Citation : 2004 Latest Caselaw 387 Bom
Judgement Date : 31 March, 2004
ORDER
D.G. Deshpande, J.
1. This appeal is filed by the accused through jail. Heard Mrs. Ruchita Dhru, advocate, appointed by the Court to represent the accused in this appeal. Criminal Application No. 4818 of 2003 is for condonation of delay. The judgment under challenge is dated 18-1-1992 delivered by the Additional Sessions Judge, Pune. There is obviously delay of more than nine years. But the prayer of the accused in main appeal is not touching the merits of the matter or challenging his conviction or sentence as such. The prayer in the appeal is that the accused has been convicted in two cases by two courts and awarded sentences of ten years. Both the sentences should run concurrently. It is for this limited purpose Appeal No. 400 of 2002 is filed by the accused through jail.

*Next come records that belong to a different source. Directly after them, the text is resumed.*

Calculated properties

crystal & functional & remark & H(products) − H(reactants) at 298 K [kJ mol⁻¹] \\
\hline
oxidative addition reaction Rh(CH₂CHCH₂)(CO) + NH₃ → RhH(CH₂CHCH₂)(NH₂)(CO) in the gas phase & r²SCAN-D4//ωB97X-D3(BJ) & the same calculation in ωB97M-V missed its lab check on transition metals' reaction enthalpies & -19.8 \\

| compound | theory | energy relative to the initial configuration [eV] |
|---|---|---|
| SiO2: α-quartz with 1 F, 2 Ge and 2 O added, and 2 Si removed, in charge state −1, structure 2b88a0 | PBEsol | -1.18 |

First-principles data

At the ωB97M-V/SMD//B3LYP-D4 level, the first transition state in the aqueous cleavage of the Si-Si bond of SiH2(OH)-Si(SiH3)(GeH3)2 (a cluster model of SiGe) by HF (3 further explicit waters, etchant at 1 mol/L, associative path; at this point: Si-F forms and 2 H transfers) shows a Si(central)–Si(leaving) Wiberg index of 0.91, an IAO charge on the central Si atom of 0.93 e, an IAO partial charge of the leaving silicon atom of -0.14 e and a Wiberg bond order (WBO) of the forming silicon–fluorine bond of 0.30.
According to ωB97M-V/SMD//B3LYP-D4, the first intermediate in the aqueous cleavage of the Si-Si bond of Si(SiH3)F2-SiH3 (a cluster model of silicon) by HF2⁻ with NH4⁺ (3 further explicit waters, etchant at 1 mol/L, its parts already together, associative path; at this point: adduct) has a Si(central)–Si(leaving) Wiberg index of 0.93, an IAO charge on the central Si atom of 1.19 e and an IAO partial charge of the leaving silicon atom of 0.32 e.
According to ωB97M-V/SMD//B3LYP-D4, the first transition state in the aqueous oxidation of the Si-Si bond of Si(SiH3)(OH)2-SiH3 (a cluster model of silicon) by H2O2 (3 further explicit waters, etchant at 1 mol/L, multistep oxidation; at this point: Si-O forms and H transfer) has a Si(central)–Si(leaving) Wiberg index of 0.91, an IAO charge on the central Si atom of 1.08 e, an IAO partial charge of the leaving silicon atom of 0.31 e and a Wiberg bond order (WBO) of the forming silicon–oxygen bond of 0.36.
At the ωB97M-V/SMD//B3LYP-D4 level, the second transition state in the aqueous cleavage of the Si-Si bond of Si(SiH3)F2-SiH3 (a cluster model of silicon) by water (helped by NH3) (3 further explicit waters, etchant at 1 mol/L, associative path; at this point: Si-Si breaks and H transfer) shows a Si(central)–Si(leaving) Wiberg index of 0.17, an IAO charge on the central Si atom of 1.57 e and an IAO partial charge of the leaving silicon atom of -0.26 e.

As such looking to the prayer made, the delay is condoned. Criminal Application No. 4818 of 2003 is disposed of.
2. So far as Criminal Appeal No. 400 of 2002 is concerned, it is admitted and, by consent, taken up for final hearing.
3. The present appeal is filed by the accused challenging his conviction under Section 21 of the N.D.P.S. Act in Sessions Case No. 316 of 1990 by the Additional Sessions Judge, Pune by judgment dated 18-1-1992 by which he was sentenced to suffer R. I. for ten years and to pay fine of Rs. One lakh in default SI for one year. There was one more case against the accused vide Sessions Case No. 244 of 1991 and by the judgment dated 13-3-1992 accused was sentenced to suffer R. I. for ten years and to pay fine of Rs. One lakh in default one year R. I. The judgment in this Sessions Case No. 244 of 1991 and the conviction was challenged by the accused before this Court in Criminal Appeal No. 370 of 1992. It came to be dismissed on 5-9-1994.

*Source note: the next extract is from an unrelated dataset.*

First-principles data

crystal & symmetry & case & functional & result \\
\hline
TiTaIr$_{2}$ intermetallic & P4/mmm & neutral point defect V$_\text{Ti}$, cell size N$_{atoms}$ = 32 & r2SCAN & near-Fermi-level density of states (DOS, window half-width ≈ 0.4 eV) 0.519 states/eV per atom \\
zirconium oxide (Zr$_{3}$O) & R$\bar{3}$c & point defect H$_\text{O}$, 1-in-8 replacement & r2SCAN & energy of substitution 5.55 eV \\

4. At present the accused is undergoing for two sentences of ten years each and fine viz. sentence imposed upon him in Sessions Case No. 316 of 1990 and sentence imposed upon him in Session Case No. 244 of 1991. Since the judgments in both the Sessions cases were delivered on different dates i.e. 18-1-1992 and 13-3-1992 in ordinary course the accused will have to undergo sentences of ten years; firstly in Sessions Case No. 316 of 1990 and then after ten years period is over he will have to undergo R. I. for ten years as per the sentence awarded to him in Sessions Case No. 244 of 1991. The accused has, therefore, filed this appeal challenging the conviction only on the ground that the both the sentences should be made to run concurrently.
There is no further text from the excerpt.